Sowell is another writer whom I have not read, but should. However, Lewis remains one of the major trans-cultural geniuses of our era, fluent in over a dozen languages and humanistic to the core---a Renaissance polymath anti-Nietzsche. [Or perhaps he is Nietzschean in the American school or the Japanese school of the Ueber-Philosophe of the nineteenth century. There are almost as many schools of Nietzsche as there are interpreters of the man.]

Yes, tolerance for others' beliefs often translates, when seen from an inferior, as weakness. I have listened to Israelis over the decades say this, but did not believe. However, the pullout from Gaza and South Lebanon reinforced what the Israelis had been telling me for decades, that any Israeli retreat would be regarded as a defeat, even were it to consolidate one's position. Read a good summary of reasoning in the paper on Al-Qaeda thusly:
We know that there are many reasons for the collapse of the Soviet Union, but as far as al-Qaeda is concerned, there was only one explanation. By carrying out 'raids' against 'Mecca' (in the form of the Soviet Union), they had destroyed it, and only then had they been able to follow through on the destruction of the local regime. This led to the paradoxical doctrine of the "Destruction of the Myth of the Superpower", in which the problem of being unable to defeat weak, local regimes is solved by defeating their Superpower sponsors through Salafi raids. This is the model al-Qaeda is applying now in its terrorist attacks against the West, which it almost exclusively calls by the name ghazwah, raids. The goal of these raids is to destroy America and its judeo-christian allies, as a Superpower, by first eliminating foreign influence in Muslim countries, which will then be ripe for civil war and revolution.

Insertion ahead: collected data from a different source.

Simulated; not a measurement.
{"formula": "KLiZnCl4", "space_group": "P2_1/m", "property": "Bader charges", "method": {"name": "r²SCAN+rVV10, with Bader's analysis of the density", "program": "our DFT code", "known_error": "In our tests on over 100 crystals, our DFT code's and VASP's mean charges of an element differed by 0.01 e in the median, and by about 0.3 e at most, in perchlorates, where our DFT code's match a calculation with all the electrons."}, "notes": ["A Bader charge is not an oxidation state: in a salt it's usually smaller, and in an alloy it also counts how the atoms share the space.", "Our own script averages the atoms' charges, and gives any maximum of the density on a bond between two like atoms of a non-metal or metalloid to those atoms.", "The remaining notes are on the crystal's structure and ground state.", "The gap of a halide in r²SCAN+rVV10 is typically 25 to 35% too narrow, by our tests."], "structure": {"cell": {"a": 6.048, "b": 6.844, "c": 8.392, "beta": 105.13}, "sites": [["K", "2e", 0.2296, 0.25, 0.0579], ["Li", "2e", 0.1401, 0.25, 0.4995], ["Zn", "2e", 0.7621, 0.25, 0.6787], ["Cl", "2e", 0.5016, 0.25, 0.4371], ["Cl", "2e", 0.6522, 0.25, 0.9126], ["Cl", "4f", 0.0321, 0.0051, 0.708]], "relaxed_in": "r²SCAN+rVV10", "starting_structure": "a calculated one from the Alexandria database"}, "values": {"mean_charges_e": {"K": 0.88, "Li": 0.91, "Zn": 1.15, "Cl": -0.74}, "mean_basin_volumes_Å3": {"K": 21.5, "Li": 3.8, "Zn": 12.1, "Cl": 32.5}}, "ground_state": {"method": "r²SCAN+rVV10", "program": "our DFT code", "energy_above_hull_meV_per_atom": 35, "magnetic_order": "none"}, "run_times": {"this_property": ["Our DFT code, r²SCAN+rVV10 single point with Bader charges (14 atoms, 120 k-points): 16 s on 16 vCPUs (Intel Xeon)."]}}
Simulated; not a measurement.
{"formula": "CH8BLiN2O", "space_group": "C2/c", "property": "spin–orbit splittings at the band edges", "method": {"name": "r²SCAN with spin–orbit coupling", "program": "dft", "known_error": "In our tests on 11 semiconductors with no atom heavier than tellurium, r²SCAN's split-off energies were typically 5% under the measured ones (in Carrier and Wei, arXiv:cond-mat/0403409), while its gaps are usually too narrow, and its spin splittings have had only one test against measurement (Sakano et al., arXiv:1205.3005)."}, "notes": ["The bands, and so the gap, were made self-consistent with spin–orbit coupling, with no atom moved.", "The crystal has an inversion, which with time reversal keeps every level twofold, so no band's spins are split.", "Coordinates of k are in the reciprocal axes of the conventional cell.", "The remaining notes are on the crystal's structure and ground state.", "The gap in r²SCAN+rVV10 is typically 20 to 30% too narrow, by our tests."], "structure": {"cell": {"a": 14.417, "b": 5.739, "c": 13.198, "beta": 119.12}, "sites": [["Li", "4e", 0, 0.2176, 0.25], ["Li", "4e", 0, 0.7491, 0.25], ["B", "8f", 0.1364, 0.4756, 0.3779], ["C", "8f", 0.103, -0.0057, 0.6343], ["O", "8f", 0.0437, 0.0145, 0.6788], ["N", "8f", 0.1204, 0.1746, 0.5811], ["N", "8f", 0.1501, 0.2111, 0.1377], ["H", "8f", 0.0512, 0.5007, 0.3769], ["H", "8f", 0.0727, 0.3147, 0.5618], ["H", "8f", 0.1362, 0.4131, 0.7985], ["H", "8f", 0.1491, 0.2697, 0.3648], ["H", "8f", 0.1585, 0.3235, 0.2005], ["H", "8f", 0.1647, 0.1592, 0.5412], ["H", "8f", 0.2083, 0.4592, 0.9704], ["H", "8f", 0.2054, 0.2177, 0.1115]], "relaxed_in": "r²SCAN+rVV10", "starting_structure": "a calculated one from the Materials Cloud three-dimensional crystals database, as copied in the data set Massive Atomic Diversity"}, "values": {"r²SCAN_gap_without_the_coupling_eV": 6.11, "r²SCAN_gap_with_the_coupling_eV": 6.11, "valence_top_at": "near k = (0, 0.56, 0.17)", "conduction_bottom_at": "near k = (0.63, 0, −0.46)", "valence_spin_splitting_meV": 0, "valence_spin_splitting_coefficient_α_eV_Å": 0, "conduction_spin_splitting_meV": 0, "conduction_spin_splitting_coefficient_α_eV_Å": 0}, "ground_state": {"method": "r²SCAN+rVV10", "program": "dft", "energy_above_hull_meV_per_atom": 270, "magnetic_order": "none"}, "notes_on_the_results": {"notes": ["Without the coupling, neither edge is a threefold level that lies clear of the other bands, so no split-off energy is given."]}, "run_times": {"this_property": ["r²SCAN single point, 2 runs (56 atoms): 7 s (24 k-points) and 15 s (100 k-points) on 16 vCPUs (AMD EPYC).", "r²SCAN single point with band energies, 3 runs (56 atoms, 24 k-points): from 9 s (bands at 20 k-points) to 14 s (bands at 65 k-points) on 16 vCPUs (AMD EPYC), summing to 35 s.", "r²SCAN+SOC single point with band energies (56 atoms, 24 k-points, with a search for the band edges over many further k-points): 25 s on 16 vCPUs (AMD EPYC).", "Together these used 22 vCPU-minutes."]}}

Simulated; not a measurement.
{"material": "amorphous Si₀.₇B₀.₃O₁.₃₅N₀.₃₄ on GaAs", "family": "amorphous insulators on silicon, germanium and other cubic channels", "design": {"channel": "GaAs", "host": "Si", "guest": "B", "share": 0.3, "nitrogen": 0.2}, "what": "one periodic stack of amorphous Si₀.₇B₀.₃O₁.₃₅N₀.₃₄ and GaAs(001), with two interfaces", "formula": "Ga48As40B18N22O90Si42", "method": "A stack is periodic, with two abrupt interfaces on GaAs(001), and has no native oxide, interlayer, hydrogen or fixed charge. Both of the channel's faces end in Ga. The insulator has just enough extra anions to take the electrons of the faces' cut bonds. The insulator was melted and quenched between the faces by the learned potential PET-MAD, with every mass set to 25 u, under restraints that keep the channel whole, its back bonds free of anions, the anions apart and the film unpolarised. Then r²SCAN relaxed it for up to about eight steps at one k-point, with the channel's inner planes held, and lined up the two sides by the potentials at their atoms. The insulator's edges are medians over 5 cells of the glass alone, which PET-MAD quenched and r²SCAN relaxed. They are from PBE0 with 1/ε∞ of exact exchange, in one snapshot of PET-MAD's zero-point and 300 K vibrations. The channel's edges are HSE06's at r²SCAN's lattice, with the valence edge raised as spin–orbit coupling raises r²SCAN's. The code is our DFT code, but for the channel's lattice and spin–orbit shift and the glass's ε∞, which are VASP's.", "check_against_measurements": {"summary": "This method failed its check, against internal photoemission from one group on 12 channels and photoemission from seven groups on silicon. Between channels, a change in the insulator's conduction edge over the channel's valence edge was 0.68 eV off (root mean square), where 0.5 was allowed and predicting no change gives 0.70. A change of insulator was 0.69 eV off for electrons, against 0.64, and 0.87 for holes, against 0.92. Without silica, both were about twice as far off as predicting no change. Against internal photoemission, the conduction edges of insulators other than silica lay 0.5 eV too low on silicon, on average, and 0.5 eV too high on germanium. Barriers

The ghazis of course were border raiders who were the subject of song and poetry all throughout Islamic history, and the Song of Roland was a sort of European analogy of the mode glamorizing the incessant chipping away that eventually led to the fall of Byzantium in 1453, par exemple. Later the Australian writer notes:
One of the Bali bombers, walking out of court, told reporters that within ten years Australia will "cease to exist" and Indonesia will descend into civil war. Jamaah Islamiyya is applying al-Qaeda's model to Southeast Asia. 13 John Miller interview with Bin Laden, question 15.
After twenty years of an "Egypt first" policy, meaning that jihadi Salafi terrorist attacks only targetted home regimes, the doctrines of the new hijra, international jihad and the Destruction of the Myth of the Superpower led to a new targetting policy - "America First". Note that when al-Qaeda refers to America, it means the non-Muslim world in general. It became anathema for al-Qaeda and its affiliates to attack supposedly apostate Muslim home regimes at this stage in the process. The home regimes were far more familiar with the jihadis than the Superpowers, and were therefore more capable of carrying out mass arrests and surveillance. On the other hand, al-Qaeda sees America and the West as weak - weaker than the Soviets. They point to other defeats, such as the withdrawal of American-French forces from Lebanon following a Hizbullah truck bombing in 1983, the withdrawal from Somalia after the death of eight servicemen, and also to Vietnam. Al-Qaeda's leaders constantly refer to the Vietnam Syndrome as evidence that the Americans can be eliminated as sponsors of Middle Eastern regimes.

Ah, I hear the siren song of my sweet beloved calling me from the antiquated Sony hybrid VAIO that only operates on safe mode to a pre-midnight snack. Hope to continue thoughts along these lines later when blogger.com isn't on its own safe mode.